Looking across our canine portfolio, the average annual income is more than 8 per cent and a couple of stocks – housebuilder Persimmon and steel producer Evraz – are delivering yields above 9 per cent.
Extraordinarily high yields, such as these, normally mean one of three things: the shares are undervalued on the stock market, the shares are heading for a fall or brokers believe that future dividends will be cut.
Difficult: Low interest rates makes it difficult for savers to make a good return
Which is it today? The answer, glibly, depends on who you ask…
The Dogs of the Footsie portfolio is based on a strategy developed by US market guru, Michael O’Higgins, who suggested that investors would benefit over the long term from buying the highest-yielding shares in the New York Dow Jones index.
For many years, our adaptation of that strategy worked well. Between 2012 and 2017, for example, the value of the Midas Dogs portfolio doubled and shareholders enjoyed above average dividends as well.
This year, the picture is more complicated. Dividends are soaring but share prices are not. In February of this year, our Dogs comprised energy groups Centrica and SSE, housebuilders Taylor Wimpey and Barratt Developments, insurers, Direct Line and Admiral Group, tobacco firm Imperial Brands, Lloyds Banking Group, Marks & Spencer and BT.
Today, four of those Dogs are no longer in the portfolio – Admiral, Lloyds, M&S and BT. They have been replaced by housebuilder Persimmon, phone group Vodafone, investment firm Standard Life Aberdeen and Russian coal and steel producer Evraz.
The reshuffle leaves the portfolio with three housebuilders, yielding between 7.9 and 9.6 per cent.
The entire sector has had a difficult year, beset by concerns about stagnating house prices, rising interest rates and consumer confidence. Last week, The Mail on Sunday also revealed large scale share sales by executives across the sector.
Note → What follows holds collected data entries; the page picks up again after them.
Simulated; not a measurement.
{"formula": "BaCaSi2", "space_group": "Amm2", "property": "optical response and colour of a metal", "method": {"name": "r²SCAN", "program": "dft", "known_error": "In our tests on 21 metals, its reflectance near 633 nm missed the measured one by 4 percentage points in the median, but by 19 to 28 in copper, TiN and AuAl₂, and in an earlier test by 38 in VN."}, "notes": ["The spectrum is that of independent particles, without local fields or spin–orbit coupling. The free electrons' damping isn't calculated, but taken as 0.1 eV. The transitions between bands are smeared by 0.1 eV, and their lifetimes, which would smooth peaks and dips, are left out.", "A reflectance is a flat surface's at normal incidence, and the colour is that of its mirror reflection in daylight. They and ε are means over polarisations. The film is free-standing and has that mean ε, and the sunlight is AM1.5G. The sphere is far smaller than the wavelength, and a value for a range is a mean over photon energy.", "The lowest plasmon is taken as the first energy at which ε₁ rises through zero with an ε₂ under 2, or under 5 if that zero is sharp. The strongest peak of energy loss can lie far higher. Over 8 eV ε₁ often grazes zero, so the plasmon can be many eV wide, and another zero could have counted. Its energy hasn't been tested against measurement."], "structure": {"cell": {"a": 4.011, "b": 4.733, "c": 11.936}, "sites": [["Ba", "2a", 0, 0, 0], ["Ca", "2b", 0.5, 0, 0.2691], ["Si", "2a", 0, 0, 0.7156], ["Si", "2b", 0.5, 0, 0.5959]], "relaxed_in": "r²SCAN", "starting_structure": "a calculated one from the Open Quantum Materials Database"}, "values": {"unscreened_plasma_energy_of_free_electrons_eV": 2.43, "least_unscreened_plasma_energy_over_polarisations_eV": 1.51, "polarisation_of_plasmon_and_onset": "along a", "lowest_plasmon_eV": 11.39, "interband_onset_eV": null, "reflectance_percent": {"450 nm": 41, "550 nm": 40, "633 nm": 38, "650 nm": 37}, "permittivity_at_633_nm": {"ε1": 11, "ε2": 10}, "interband_ε2": {"0.5 eV": 9.5, "0.75 eV": 9.9, "1 eV": 9.0, "1.25 eV": 8.4, "1.5 eV": 8.0, "2 eV": 11, "3 eV": 12, "5 eV": 5.8}, "colour_CIELAB": {"L*": 69, "a*": 0, "b*": 0, "C*": 0}, "sunlight_absorbed_by_an_opaque_piece_percent": 62, "daylight_through_a_10_nm_film_percent": 34, "width_of_hyperbolic_range_eV": 0.0, "absorption_of_a_small_sphere_in_water_um2_per_um3": {"400 to 700 nm": 12, "700 to 1350 nm": 5.7}, "mean_interband_ε2_from_800_to_2500_nm": 8.9}, "ground_state": {"method": "r²SCAN", "program": "dft", "energy_above_hull_meV_per_atom": 44, "magnetic_order": "none"}, "notes_on_the_results": {"notes": ["The free electrons' plasma energy is 2.43 eV (3.2 along a, 2.3 along b and 1.5 along c). The plasmon is given for light polarised along a, where the crystal conducts best. That polarisation's ε₁ first rises through zero at 0.89 eV, but with an ε₂ of 15 that is too damped to count as a plasmon. The lowest zero that is sharp, or has little loss, is the plasmon at 11.39 eV.", "Up to 8 eV, the mean ε₂ of the transitions between bands has a local peak of 14 at 3.4 eV. For light polarised along a, the ε₂ of the transitions between bands is already over 1 at 0.3 eV, the lowest energy that is looked at, so no onset is given. A clear window, in which it stays under 1 just above the plasmon, is looked for only where the plasmon lies under 5 eV.", "At 633 nm, by axis, ε is 8.6 + 14i along a, 7.2 + 7.1i along b and 17 + 9.6i along c. Depending on the polarisation, it reflects 42% along a, 31% along b and 41% along c, a contrast of 12 points by the unrounded values.", "The absorption of a small sphere of it in water has no strong, clear peak between 0.5 and 5 eV, but rises to 86 μm² per μm³ by 5 eV. The sphere's plasmon needs ε₁ near −3.5 and a small ε₂.", "From 3.39 eV to 4.44 eV, ε₁ is negative for one polarisation and positive for another, and that is the widest of several such stretches. But to count as hyperbolic it has to be larger in size than ε₂ in both, and no such range is 0.05 eV wide. Within that stretch it comes nearest at 3.56 eV, where ε is −4.4 + 15i along a, 3.3 + 11i along b and 2.0 + 11i along c."]}, "run_times": {"this_property": ["r²SCAN single point with independent-particle optics (4 atoms, 540 k-points, 270-point k-mesh for the optics, 57 bands, k·p interpolation between the k-points): 45 s on 4 vCPUs (AMD EPYC)."]}}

{"specific_resistance_fOhm_m2": 1260, "conductance_per_fOhm_m2": 0.000794, "perfect_crystal's_ballistic_conductance_per_fOhm_m2": 0.534, "percent_of_channels_reflected": 99.9, "specific_resistance_by_spin_fOhm_m2": {"up": 2700, "down": 2350}, "program's_estimate_of_the_k_sum's_error_in_the_conductance_percent": 1.0}, "PBEsol": {"specific_resistance_fOhm_m2": 723, "conductance_per_fOhm_m2": 0.001379, "perfect_crystal's_ballistic_conductance_per_fOhm_m2": 0.534, "percent_of_channels_reflected": 99.7, "specific_resistance_by_spin_fOhm_m2": {"up": 1460, "down": 1460}, "program's_estimate_of_the_k_sum's_error_in_the_conductance_percent": 1.0}, "LDA": {"specific_resistance_fOhm_m2": 690, "conductance_per_fOhm_m2": 0.001446, "perfect_crystal's_ballistic_conductance_per_fOhm_m2": 0.534, "percent_of_channels_reflected": 99.7, "specific_resistance_by_spin_fOhm_m2": {"up": 1390, "down": 1390}, "program's_estimate_of_the_k_sum's_error_in_the_conductance_percent": 1.0}}, "range_across_methods_as_percent_of_their_mean": 63.8, "what_it_adds_to_a_via_of_10_by_10_nm_in_r²SCAN_ohm": 12600}, "adhesion": {"the weakest cut": {"work_of_separation_J_m2": {"r²SCAN": 1.02, "PBEsol": 0.92, "RPBE": 0.65}, "O_atoms_on_each_half": {"lower": 16, "upper": 1}, "outer_layers_of_each_relaxed_half_ending_at_its_face": {"lower": "4 O / 9 O + 6 Si (over 1.6 Å) / 1 O", "upper": "6 Si + 3 Ti / 6 Si + 3 Ti / 2 Si + 1 O + 1 Ti"}, "work_functions_of_the_parted_faces_in_r²SCAN_eV": {"lower half": 4.46, "upper half": 4.18}}}, "other_low_forms": [{"r²SCAN_energy_over_the_given_form_J_m2": 0.026, "r²SCAN_specific_resistance_fOhm_m2": 1150, "doubts": ["Some of these results are doubtful; see the notes after them."], "notes_on_the_results": {"doubts": ["In r²SCAN: under 1% of the channels pass, so this is tunnelling, for which the method gives only trends and orders of magnitude."]}}, {"r²SCAN_energy_over_the_given_form_J_m2": 0.049, "r²SCAN_specific_resistance_fOhm_m2": 1840, "doubts": ["Some of these results are doubtful; see the notes after them."], "notes_on_the_results": {"doubts": ["In r²SCAN: under 1% of the channels pass, so this is tunnelling, for which the method gives only trends and orders of magnitude."]}}], "with_copper_for_comparison": {"Cu(111) | about 28 O atoms per nm² | Cu(111)": {"specific_resistance_fOhm_m2": {"r²SCAN": 71.8, "PBEsol": 53.6, "LAK": 84.1}, "work_of_separation_J_m2": {"r²SCAN": 1.4, "PBEsol": 1.23, "RPBE": 0.61}, "notes": ["On parting, 8 Cu of the leads moved by over 1 Å (up to 3.8), and the work includes whatever that rebuilding gains."]}}, "bonds_and_charges_in_r²SCAN": {"O": {"its_atoms": {"O": {"atoms": 17, "mean_bader_charge_e": -1.58, "mean_hirshfeld_moment_muB": 0.0}}, "their_neighbours": {"O-O": {"shortest_A": 2.46}, "O-Si": {"shortest_A": 1.59, "within_2.12_A": {"for_each_atom": 1.4, "mean_A": 1.62}}, "O-Ti": {"shortest_A": 1.86, "within_2.53_A": {"for_each_atom": 1.1, "mean_A": 2.03}}}, "the_leads'_atoms_within_its_range_of_heights": {"Si": {"atoms": 6, "mean_bader_charge_e": 3.35, "mean_hirshfeld_moment_muB": 0.0}, "Ti": {"atoms": 4, "mean_bader_charge_e": 1.69, "mean_hirshfeld_moment_muB": 0.08}}, "the_leads'_atoms_that_it_touches_beyond_that_range": {"Ti": {"atoms": 4, "mean_bader_charge_e": 1.43, "mean_hirshfeld_moment_muB": 0.0}}}, "the leads' deeper relaxed planes": {"lower TiSi2": {"Si": {"atoms": 12, "mean_bader_charge_e": -0.67, "mean_hirshfeld_moment_muB": 0.0}, "Ti": {"atoms": 4, "mean_bader_charge_e": 1.25, "mean_hirshfeld_moment_muB": 0.0}}, "upper TiSi2": {"Ti": {"atoms": 5, "mean_bader_charge_e": 1.28, "mean_hirshfeld_moment_muB": 0.0}, "Si": {"atoms": 12, "mean_bader_charge_e": -0.63, "mean_hirshfeld_moment_muB": 0.0}}}, "net_bader_charge_e_per_nm2": {"O": -45.5}}, "notes": ["From the bottom up, the repeat's layers of atoms around the O are 6 Si + 3 Ti / 6 Si + 3 Ti / 3 Ti + 2 O + 2 Si / 11 O + 5 Si + 1 Ti (over 2.9 Å) / 3 O + 1 Si / 2 Si + 1 O + 1 Ti / 6 Si + 3 Ti, with 2.1, 2.0, 2.8, 2.1, 1.8 and 1.9 Å between their mean heights. One plane there is crossed by no bond of under 2.93 Å between the leads' atoms.", "In r²SCAN, PBEsol and LDA: under 1% of the channels pass, so this is tunnelling, for which the method gives only trends and orders of magnitude.", "In PBEsol and LDA: some or all of the moments that the run started with faded.", "The largest moment between the leads is 0.2 μB in r²SCAN, 0.0 μB in PBEsol and 0.0 μB in LDA.", "r²SCAN found moments of up to 0.2 μB in the stack, counting the slab's far faces. The other methods' single points lost them, so those moments may be an artefact of r²SCAN."], "structure": {"about": "The relaxed slab. Its first 18 atoms and its next 18 are perfect crystal, which the lower and the upper lead continue.", "cell_A": [[8.2279, 0.0, 0.0], [-4.114, 7.1682, 0.0], [0.0, 0.0, 40.0]], "atoms_A": [["Si", 2.777, 4.779, 8.63], ["Si", -1.337, 2.389, 8.63], ["Si", 2.777, 0.0, 8.63], ["Si", 1.337, 2.389, 8.63], ["Si", 5.451, 0.0, 8.63], ["Si", 5.451, 4.779, 8.63], ["Ti", 0.0, 4.779, 8.63], ["Ti", 4.114, 2.389, 8.63], ["Ti", 0.0, 0.0, 8.63], ["Si", 3.394, 3.584, 6.5], ["Si", 7.508, 1.195, 6.5], ["Si", -0.72, 5.973, 6.5], ["Si", 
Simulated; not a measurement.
{"material": "ZrO2 with Sr on 3.12% of the cation sites and compensating vacancies on 1.56% of the O sites, as a (001) film at 0% biaxial strain", "series": ["Fluorite oxides with 1 Sr on cation sites and 1 anion vacancy, in a cell of 32 formula units, as a (001) film at 0% strain: the host changes", "ZrO2 with 1 X on cation sites and 1 anion vacancy, in a cell of 32 formula units, as a (001) film at 0% strain: the element X changes", "ZrO2 with n Sr on cation sites and n anion vacancies, in a cell of 32 formula units, as a (001) film at 0% strain: the number n changes", "ZrO2 with 1 Sr on cation sites and 1 anion vacancy, in a cell of 32 formula units, as a (001) film: the strain changes"], "method": "Plane-wave PAW DFT in our DFT code, with static nuclei, in a neutral periodic cell of 32 formula units, Zr31SrO63. Structures were searched with the learned potential PET-MAD, which also proposed the steps, and relaxed on r²SCAN+rVV10's forces at the k-point (¼, ¼, ¼). Values in r²SCAN, PBEsol and LDA are each relaxed again in that functional, on its own lattice, and HSE06's are single points on the r²SCAN+rVV10 structures. Energies, gaps and charges are taken on four k-points that include Γ, after a search for lower electronic states, which also tries spin in the main method, and in the others if the gap is narrow. A gap is between the last filled and the first empty level there, a defect's included. The smooth cutoff is centred at 570 eV, or 510 eV in HSE06. The film is a bulk cell with no surfaces, whose plane is held at this strain from the same composition's stress-free polar phase (positive is tensile). It can stretch and shear out of that plane. The polar phase's long axis is a, its polar and spacer layers alternate along b, and its polar axis is c. Space groups are those of the pure oxides. Each phase was tested for a plateau by relaxing its atoms further, towards 0.001 eV/Å, and then its cell if they moved, and any fall of over 0.5 meV per formula unit was kept. The cations are in one fixed quasi-random arrangement. Coordinations are Hoppe's effective ones, 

3.97 1.03 3.31; Si -0.14 1.57 1.93; Cl 0.68 1.04 3.73; Si 2.60 4.41 2.10; Cl 2.27 4.04 4.13"}}], "denser_layers": "With 10 copies PET-MAD's relaxations left no such layer: a copy broke up (29 starts); a copy rose out of contact with the slab (3 starts). DFT didn't try that count. So the last row is where the search ended, and a real layer may saturate before or after it.", "unevenness": "In rev-vdW-DF2 these counts lie above patches of a thinner and a denser layer: 2 (0.36 eV a cell). Either the copies gather into islands, or the cell or the search missed a lower arrangement.", "lower_structures": ["In rev-vdW-DF2, with 7 in the cell, a start in which a copy rose out of contact with the slab ended 0.29 eV a cell lower, so that layer is at best metastable.", "In rev-vdW-DF2, with 8 in the cell, a start in which a copy rose out of contact with the slab ended 0.47 eV a cell lower, so that layer is at best metastable."], "whether_the_methods_agree_on_further_copies": {"margin_eV": 0.05, "on_each_member's_sign": {"agree": 7, "disagree": 2}, "on_each_pair's_order": {"agree": 31, "disagree": 4, "too_close_to_tell": 1}}, "run_times": ["a search for a fragment's layers with the learned potential PET-MAD (86 atoms): 2,808 s on 16 vCPUs (AMD EPYC).", "anneals by molecular dynamics, and relaxations with a learned potential, and not DFT, 9 runs (66 to 82 atoms): 88 to 154 s each on one shared H100.", "relaxations with a learned potential, and not DFT, 9 runs (66 to 82 atoms): 1 to 2 s each on one shared H100.", "rev-vdW-DF2 relaxation of a slab in our DFT code, 36 runs (64 to 82 atoms): 30 to 281 s each on 16 vCPUs (AMD EPYC, Intel Xeon).", "rev-vdW-DF2 single point on a slab in our DFT code, with a search for lower electronic states, 11 runs (64 to 82 atoms): 61 to 835 s each on 16 vCPUs (AMD EPYC, Intel Xeon).", "r²SCAN+rVV10 single point on a slab in our DFT code, with a search for lower electronic states, 10 runs (64 to 82 atoms): 151 to 391 s each on 16 vCPUs (AMD EPYC, Intel Xeon).", "optB88-vdW single point on a slab in our DFT code, with a search for lower electronic states, 10 runs (64 to 82 atoms): 46 to 188 s each on 16 vCPUs (AMD EPYC, Intel Xeon).", "RPBE single point on a slab in our DFT code, with a search for lower electronic states, 10 runs (64 to 82 atoms): 39 to 141 s each on 16 vCPUs (AMD EPYC, Intel Xeon).", "rev-vdW-DF2 force constants of an adsorbate by finite differences in our DFT code, 9 runs (66 to 82 atoms): 118 to 402 s each on 16 vCPUs (AMD EPYC, Intel Xeon)."]}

39.7, "mean_absolute_difference_in_changes_between_members_as_percent_of_their_mean_size": null}, "rev-vdW-DF2 against r²SCAN+rVV10": {"on_each_member's_sign": {"agree": 2, "disagree": 0}, "on_each_pair's_order": {"agree": 0, "disagree": 0, "too_close_to_tell": 1}, "mean_difference": 0.01, "mean_absolute_difference_as_percent_of_the_mean_size": 2.6, "mean_absolute_difference_in_changes_between_members_as_percent_of_their_mean_size": null}, "ωB97M-V against r²SCAN+rVV10": {"on_each_member's_sign": {"agree": 2, "disagree": 0}, "on_each_pair's_order": {"agree": 0, "disagree": 0, "too_close_to_tell": 1}, "mean_difference": -0.13, "mean_absolute_difference_as_percent_of_the_mean_size": 33.3, "mean_absolute_difference_in_changes_between_members_as_percent_of_their_mean_size": null}, "RPBE against r²SCAN+rVV10": {"on_each_member's_sign": {"agree": 0, "disagree": 2}, "on_each_pair's_order": {"agree": 0, "disagree": 0, "too_close_to_tell": 1}, "mean_difference": 0.59, "mean_absolute_difference_as_percent_of_the_mean_size": 151.3, "mean_absolute_difference_in_changes_between_members_as_percent_of_their_mean_size": null}}}, {"quantity": "the reaction energy, in eV", "methods_and_checks": ["Plane-wave PAW DFT on slabs in the DFT code, with no zero-point terms. A learned potential proposed the structures, r²SCAN+rVV10 converged them, and any other method is a single point on those. This sort of step missed our check against measurements. Against 5 measured activation energies of hydrides' and HCl's sticking on Si(001) and Ge(001), with zero-point terms added and the lowest of our mechanisms for each, r²SCAN+rVV10 was off by 0.35 eV on average (132% of their mean size), and too low in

Yet the companies themselves remain officially optimistic, producing strong results in recent weeks and stressing their confidence in the future.
This divergence between what companies are saying and what the market is thinking has created real uncertainty about the future. Some brokers believe the stocks are a raging buy, particularly given the dividend yields. Others suggest prices are almost certain to fall.
The truth may depend on investors’ time frame. Housebuilders’ fortunes wax and wane with economic cycles so our three Dogs are unlikely to be immune if the economy slows and the housing market continues to stall. For now however, Barratts, Taylor Wimpey and Persimmon are in our portfolio and the yields are eye-catchingly generous.
As for our other Dogs, Standard Life Aberdeen joins up because its shares have fallen heavily this year and dividend yields tend to rise as stock prices fall. Investors have been deserting the company’s funds and the group also lost Lloyds Banking Group as a customer earlier this year. The share shares now yield just over 7 per cent.
Vodafone is a perennial Dog, having been in and out of the portfolio for years. It scampers back in after a rough year to date, with the shares down more than 15 per cent since February, putting the stock on a yield of 7.2 per cent.
Chief executive Vittorio Colao is leaving and the company recently reported slowing sales growth and falling revenues.
Evraz is in a happier position. The business is involved in coal, steel and vanadium production and prices of all three have rebounded this year. Profits are up and dividends have increased sharply.
The recovery is a stroke of particular good fortune for majority shareholder Roman Abramovich, the Russian billionaire who owns Chelsea Football Club. Overall, however, our Dogs have fallen in value this year.
In February, our portfolio was worth £19,482. Today it is valued at £17,797. Most of our pups are domestic businesses and, one way or another, they are suffering from continued uncertainty about the UK’s economic and political future.
That is unlikely to change while negotiations about the European Union drag on, fears about a no-deal Brexit persist and companies remain in the dark about the outlook for their business.
Fortunately, however, the portfolio is still beating the FTSE 100 index. A nominal £10,000 invested in the Footsie in March 2012 was worth £12,580 in February. Today, it is worth £12,769.
The average yield on the FTSE 100 is also worth noting – just over 4 per cent. It is still much higher than anything on offer from banks and building societies but it is roughly half of that on offer from the Dogs right now.